**ASSIGNMENT**
Look through the data below for the line with "[HSE06] Mg₃Mn₂FePt₆ (space", and transcribe it exactly together with each line after it up to and including the line with "[PBEsol] Li2MgBr3Cl (space". Give nothing else.

**EXCERPTED DATA**
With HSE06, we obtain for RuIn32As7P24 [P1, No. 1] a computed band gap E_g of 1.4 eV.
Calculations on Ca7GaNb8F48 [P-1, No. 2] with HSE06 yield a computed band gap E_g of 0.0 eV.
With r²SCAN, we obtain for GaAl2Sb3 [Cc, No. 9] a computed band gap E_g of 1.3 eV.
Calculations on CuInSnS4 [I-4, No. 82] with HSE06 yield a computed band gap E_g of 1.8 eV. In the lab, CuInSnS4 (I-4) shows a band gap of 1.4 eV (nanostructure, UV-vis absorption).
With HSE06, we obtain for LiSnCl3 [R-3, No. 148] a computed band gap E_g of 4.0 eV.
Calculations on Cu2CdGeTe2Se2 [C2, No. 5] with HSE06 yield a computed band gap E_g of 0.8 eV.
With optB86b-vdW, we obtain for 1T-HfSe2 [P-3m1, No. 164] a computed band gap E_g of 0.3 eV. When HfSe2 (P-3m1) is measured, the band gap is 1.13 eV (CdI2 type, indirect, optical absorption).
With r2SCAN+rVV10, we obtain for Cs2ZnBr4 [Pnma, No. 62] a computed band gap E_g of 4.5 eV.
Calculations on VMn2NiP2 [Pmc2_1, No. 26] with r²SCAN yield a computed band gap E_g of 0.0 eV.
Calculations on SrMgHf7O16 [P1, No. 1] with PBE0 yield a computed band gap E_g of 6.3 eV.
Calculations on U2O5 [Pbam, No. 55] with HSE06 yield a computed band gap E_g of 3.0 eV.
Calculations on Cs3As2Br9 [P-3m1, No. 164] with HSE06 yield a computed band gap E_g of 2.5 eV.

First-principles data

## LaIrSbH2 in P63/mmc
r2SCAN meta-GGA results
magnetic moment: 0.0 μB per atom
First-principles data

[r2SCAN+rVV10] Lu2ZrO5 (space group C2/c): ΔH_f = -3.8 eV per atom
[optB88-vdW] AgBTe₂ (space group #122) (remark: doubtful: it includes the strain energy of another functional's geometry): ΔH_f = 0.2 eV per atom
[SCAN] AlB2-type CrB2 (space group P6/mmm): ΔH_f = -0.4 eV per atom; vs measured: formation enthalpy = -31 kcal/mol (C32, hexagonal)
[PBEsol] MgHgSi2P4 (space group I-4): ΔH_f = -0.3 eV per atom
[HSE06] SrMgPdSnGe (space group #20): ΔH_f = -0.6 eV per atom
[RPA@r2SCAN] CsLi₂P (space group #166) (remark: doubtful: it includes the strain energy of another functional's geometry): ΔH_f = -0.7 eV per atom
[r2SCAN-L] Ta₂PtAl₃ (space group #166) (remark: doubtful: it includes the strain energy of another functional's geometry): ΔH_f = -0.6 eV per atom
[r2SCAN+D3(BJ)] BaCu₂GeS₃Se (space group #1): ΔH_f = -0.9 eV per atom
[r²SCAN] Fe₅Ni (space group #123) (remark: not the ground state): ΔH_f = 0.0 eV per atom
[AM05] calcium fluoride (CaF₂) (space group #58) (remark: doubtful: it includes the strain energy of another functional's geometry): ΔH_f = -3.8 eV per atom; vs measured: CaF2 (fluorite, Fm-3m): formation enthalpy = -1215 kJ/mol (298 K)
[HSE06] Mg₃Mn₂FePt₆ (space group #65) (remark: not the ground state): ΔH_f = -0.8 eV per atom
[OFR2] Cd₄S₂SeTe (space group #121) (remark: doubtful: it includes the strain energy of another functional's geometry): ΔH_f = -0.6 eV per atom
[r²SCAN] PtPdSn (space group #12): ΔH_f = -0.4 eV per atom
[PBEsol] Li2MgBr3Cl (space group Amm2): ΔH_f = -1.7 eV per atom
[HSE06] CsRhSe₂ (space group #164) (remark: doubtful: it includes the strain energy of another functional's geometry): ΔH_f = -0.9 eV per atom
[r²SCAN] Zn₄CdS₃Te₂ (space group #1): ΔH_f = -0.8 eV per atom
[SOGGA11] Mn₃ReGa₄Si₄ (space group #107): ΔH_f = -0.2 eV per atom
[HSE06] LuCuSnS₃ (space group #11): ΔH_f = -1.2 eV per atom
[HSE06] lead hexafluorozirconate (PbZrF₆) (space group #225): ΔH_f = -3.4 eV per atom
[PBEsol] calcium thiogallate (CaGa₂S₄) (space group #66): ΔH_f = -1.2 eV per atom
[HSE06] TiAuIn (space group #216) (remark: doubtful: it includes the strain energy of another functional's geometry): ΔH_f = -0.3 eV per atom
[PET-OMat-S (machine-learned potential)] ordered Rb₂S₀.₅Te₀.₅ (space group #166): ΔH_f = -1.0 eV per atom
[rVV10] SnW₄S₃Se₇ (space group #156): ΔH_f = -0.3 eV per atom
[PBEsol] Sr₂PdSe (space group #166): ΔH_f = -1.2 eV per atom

**TASK RESPONSE**
[HSE06] Mg₃Mn₂FePt₆ (space group #65) (remark: not the ground state): ΔH_f = -0.8 eV per atom
[OFR2] Cd₄S₂SeTe (space group #121) (remark: doubtful: it includes the strain energy of another functional's geometry): ΔH_f = -0.6 eV per atom
[r²SCAN] PtPdSn (space group #12): ΔH_f = -0.4 eV per atom
[PBEsol] Li2MgBr3Cl (space group Amm2): ΔH_f = -1.7 eV per atom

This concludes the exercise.